Hueman Blog

Employee Turnover Costs Too High? The Calculated Cost May Shock You.

Posted by Derek Carpenter

It's not cheap when an employee leaves your business, whether through resignation or termination. The costs associated with employee turnover are both tangible and intangible. 

Think of the steps it took for you to hire that individual initially. How did they hear about your company? Was it a paid ad on Facebook? A job posting on Indeed? Consider the training time, the office space, the technology, tools, and of course, the salary. These items only skim the surface.

You invest time and money into your employees, which you should, but that's what makes the cost of employee turnover so shocking!  

What goes into the average cost of employee turnover calculations?
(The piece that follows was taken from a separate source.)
0.5, 0.5, 0.2196], ["Ga", 0.6667, 0.8333, 0.2196], ["Ga", 0.5, 0.0, 0.2196], ["Ga", 0.6667, 0.3333, 0.2196], ["Ga", 0.8333, 0.6667, 0.2196], ["Ga", 0.8333, 0.1667, 0.2196], ["N", 0.1667, 0.6667, 0.2331], ["N", 0.3333, 1.0, 0.2331], ["N", 0.1667, 0.1667, 0.2331], ["N", 0.3333, 0.5, 0.2331], ["N", 0.5, 0.8333, 0.2331], ["N", 0.5, 0.3333, 0.2331], ["N", 0.6667, 0.6667, 0.2331], ["N", 0.8333, 1.0, 0.2331], ["N", 0.6667, 0.1667, 0.2331], ["N", 0.8333, 0.5, 0.2331], ["N", 0.0, 0.8333, 0.2331], ["N", 1.0, 0.3333, 0.2331], ["H", 0.3333, 1.0, 0.2546], ["H", 0.1667, 0.1667, 0.2546], ["H", 0.3333, 0.5, 0.2546], ["H", 0.5, 0.8333, 0.2546], ["H", 0.6667, 0.6667, 0.2546], ["H", 0.6667, 0.1667, 0.2546], ["H", 0.8333, 0.5, 0.2546], ["H", 0.0, 0.8333, 0.2546], ["H", 1.0, 0.3333, 0.2546], ["O", 0.1914, 0.0005, 0.8728], ["B", 0.6132, 0.4997, 0.6489], ["O", 0.5649, 0.4266, 0.8259], ["O", 0.1078, 0.2861, 0.6311], ["Si", 0.4189, 0.3153, 0.8399], ["O", 0.4208, 0.4808, 0.736], ["Si", 0.7337, 0.9835, 0.9443], ["B", 0.1572, 0.3514, 0.7778], ["B", 0.4655, 0.1569, 0.7119], ["O", 0.6792, 0.0023, 0.6715], ["O", 0.1791, 0.4747, 0.7677], ["O", 0.6005, 0.6826, 0.8261], ["O", 0.9967, 0.5113, 0.6311], ["O", 0.6952, 0.8258, 0.6295], ["B", 0.7504, 0.5725, 0.6964], ["O", 0.7524, 0.6835, 0.7085], ["B", 0.5124, 0.2629, 0.7596], ["O", 0.3139, 0.5555, 0.8793], ["O", 0.8238, 0.3618, 0.9267], ["B", 0.7135, 0.3832, 0.9292], ["O", 0.0813, 0.5363, 0.9019], ["O", 0.356, 0.9585, 0.8438], ["O", 0.0076, 0.2876, 0.9154], ["O", 0.6731, 0.6013, 0.781], ["Si", 0.0804, 0.0941, 0.7559], ["O", 0.4565, 0.3845, 0.9249], ["Si", 0.1741, 0.5676, 0.8733], ["Si", 0.0168, 0.1476, 0.9141], ["B", 0.3706, 0.3884, 0.6742], ["O", 0.5118, 0.5213, 0.8781], ["O", 0.7207, 0.8088, 0.7567], ["Si", 0.3678, 0.3295, 0.7495], ["B", 0.3724, 0.8358, 0.6499], ["O", 0.0932, 0.3062, 0.8035], ["Si", 0.0354, 0.9376, 0.884], ["B", 0.4818, 0.3186, 0.9466], ["N", 0.2998, 0.6074, 0.7184], ["O", 0.5053, 0.0644, 0.7218], ["O", 0.087, 0.0685, 0.7223], ["N", 0.0237, 0.5305, 0.7312], ["Si", 0.1816, 0.583, 0.744], ["O", 0.0254, 0.8682, 0.9149], ["O", 0.677, 0.0262, 0.7534], ["B", 0.6851, 0.0519, 0.6451], ["O", 0.1826, 0.5859, 0.6639], ["O", 0.1137, 0.9907, 0.7745], ["Si", 0.6616, 0.5838, 0.8152], ["O", 0.8247, 0.148, 0.6343], ["O", 0.351, 0.2299, 0.9609], ["O", 0.1601, 0.82, 0.9578], ["Si", 0.3432, 0.8067, 0.7864], ["Si", 0.7627, 0.9624, 0.7687], ["B", 0.5847, 0.0021, 0.856], ["B", 0.7663, 0.7262, 0.7691], ["O", 0.57, 0.5657, 0.9665], ["O", 0.3679, 0.8733, 0.9154], ["Si", 0.9908, 0.4193, 0.9265], ["O", 0.7254, 0.9384, 0.8023], ["O", 0.8997, 0.1885, 0.8463], ["B", 0.2728, 0.8153, 0.841], ["O", 0.2661, 0.2636, 0.6854], ["Si", 0.5556, 0.0657, 0.7545], ["N", 0.43, 0.2291, 0.733], ["B", 0.2318, 0.2421, 0.9494], ["O", 0.666, 0.6677, 0.9182], ["O", 0.9272, 0.0689, 0.7643], ["O", 0.4337, 0.9682, 0.7765], ["O", 0.9941, 0.1335, 0.6772], ["O", 0.6123, 0.2773, 0.6326], ["O", 0.0014, 0.0646, 0.8848], ["Si", 0.3262, 0.8446, 0.9488], ["O", 0.9833, 0.3608, 0.6683], ["O", 0.8163, 0.6458, 0.8281], ["O", 0.7475, 0.0992, 0.966], ["N", 0.2005, 0.2652, 0.7615], ["O", 0.6949, 0.8358, 0.9624], ["O", 0.4751, 0.1795, 0.683], ["B", 0.0533, 0.4875, 0.6542], ["O", 0.038, 0.4782, 0.9582], ["N", 0.3866, 0.5153, 0.6851], ["O", 0.6074, 0.2237, 0.766], ["O", 0.0676, 0.9898, 0.9664], ["B", 0.908, 0.5126, 0.7224], ["O", 0.7113, 0.5365, 0.6692], ["O", 0.1175, 0.8604, 0.6277], ["Si", 0.003, 0.3303, 0.8274], ["N", 0.4672, 0.3881, 0.6536], ["Si", 0.1216, 0.1172, 0.69], ["O", 0.3291, 0.7852, 0.6231], ["B", 0.7907, 0.2008, 0.834], ["O", 0.4427, 0.2283, 0.8661], ["B", 0.3815, 0.4912, 0.8686], ["Si", 0.3215, 0.0792, 0.8521], ["B", 0.8226, 0.8784, 0.6425], ["B", 0.736, 0.7778, 0.6916], ["O", 0.2435, 0.7677, 0.8139], ["B", 0.3706, 0.5286, 0.7155], ["Si", 0.5833, 0.5072, 0.9062], ["O", 0.6305, 0.8023, 0.6977], ["O", 0.552, 0.8728, 0.8457], ["Si", 0.4791, 0.239, 0.652], ["O", 0.3099, 0.1653, 0.8245], ["O", 0.3229, 0.9141, 0.6628], ["O", 0.9063, 0.7748, 0.7721], ["O", 0.6538, 0.1197, 0.8394], ["N", 0.8627, 0.7169, 0.9604], ["O", 0.0192, 0.8657, 0.8169], ["O", 0.4362, 0.9878, 0.964], ["B", 0.9209, 0.7744, 0.8359], ["O", 0.3328, 0.1212, 0.6343], ["O", 0.24, 0.729, 0.7607], ["Si", 0.7022, 0.6921, 0.9513], ["O", 0.5716, 0.0116, 0.6294], ["O", 0.6521, 0.5507, 0.6221], ["O", 0.1714, 0.1789, 0.9247], ["O", 0.9284, 0.8132, 0.8634], ["O", 0.3305, 0.712, 0.9612], ["O", 0.605, 0.9307, 0.9232], ["O", 0.8535, 0.3154, 0.8157], ["O", 0.6949, 0.4524, 0.9065], ["Si", 0.3211, 0.6269, 0.6823], ["Si", 0.584, 0.8137, 0.817], ["N", 0.6155, 0.3333, 0.9536], ["O", 0.1864, 0.3146, 0.9638], ["Si", 0.9808, 0.2287, 0.6531], ["O", 0.5503, 0.014, 0.8829], ["O", 0.8267, 0.835, 0.6697], ["O", 0.3275, 0.3913, 0.8479], ["O", 0.8835,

There are both qualitative and quantitative figures to consider when calculating the average cost of employee turnover, including:

Time spent filling the vacant position, including job approvals, recruiting, interviewing, and offers. 
  • Who was involved?
  • How many hours did they spend on these efforts?
  • What did that cost your organization?
    • Example: Pretend that your company needs to hire a Sales Representative. You perform the search internally using your HR team, all paid average US salaries. Here's what the average amount of time to recruit and hire for this role may look like:
      • HR Specialist @ 40 hours @ $16.83 p/hour = $673
      • HR Director @ four hours @ $38.46 p/hour = $153
      • Sales Manager @ 12 hours @ $28.85 p/hour = $346
Productivity loss from a poor performer or a vacancy in the role. 
  • The most straightforward way to determine the labor productivity for an organization is to select an average across all position types. 
  • Example: Picture that your company generates $80,000 worth of revenue in a week with 50 employees. Divide that revenue by the number of employees, and you will get your labor productivity figure for a single week per employee.
  • Now assume that each employee is associated with $1,600 in revenue per week. Annualized, this figure grows to $83,200 of revenue assigned to each employee or 8.6 percent of the businesses' total revenue. 
  • Let's assume the job is vacant for four weeks and there were no other productivity losses. Your vacancy cost for a single position is equal to $6,400.
Hard costs associated with recruiting and hiring a new employee, including marketing and recruitment costs.
  • Example: Hard costs can vary dramatically based on the job type, location, level of urgency, and job sites it may be marketed on. Here are the latest costs for some of the more popular job sites, according to each site's pricing pages as of May 2018.
    • Craigslist: $15 on average per post per month, with specific markets costing upwards of $35 and as high as $75 (San Francisco!)
    • Monster: $325 per standard job ad for 30 days
    • Indeed: Driven by a pay-per-click model, it allows an employer the most flexibility and control. On average, Indeed recommends a budget of $15 per day for entry-level professionals. So, if the Sales Representative job is posted on Indeed for 30 days, the recommended budget is $450.
    • LinkedIn: $495 per post per 30 days
    • If the job was posted on all the above sites for 30 days (which also assumes you filled that job in just 30 days), the cost in a single month to promote a single Sales Representative job could reach $1,285. But, let's assume you just put it on Indeed, the cost is still $450 per job per month.
Time spent on orientation, training, and employee onboarding. 
  • Who was involved?
  • How many hours did they spend training?
  • What did that cost the organization?
  • Example: Imagine that your company has hired five new employees and puts them through a two-day formal orientation/training program, with representatives from key departments "stopping in." The time costs in just these two days are:
    • Training Specialist @ 20 hours @ 16.83 p/hour = $337
    • HR Director @ two hours @ $38.46 p/hour = $77
    • Executive Team Member @ 30 minutes @ $120 p/hour = $60
    • Department Leads @ 3 hours total @ $48 p/hour on ave = $144
    • If all costs are totaled and then divided by the five new employees, the cost per employee for a two-day orientation/training program is $124

The mentioned points above don't even consider the overall burden it takes on employee morale, a department, or a manager.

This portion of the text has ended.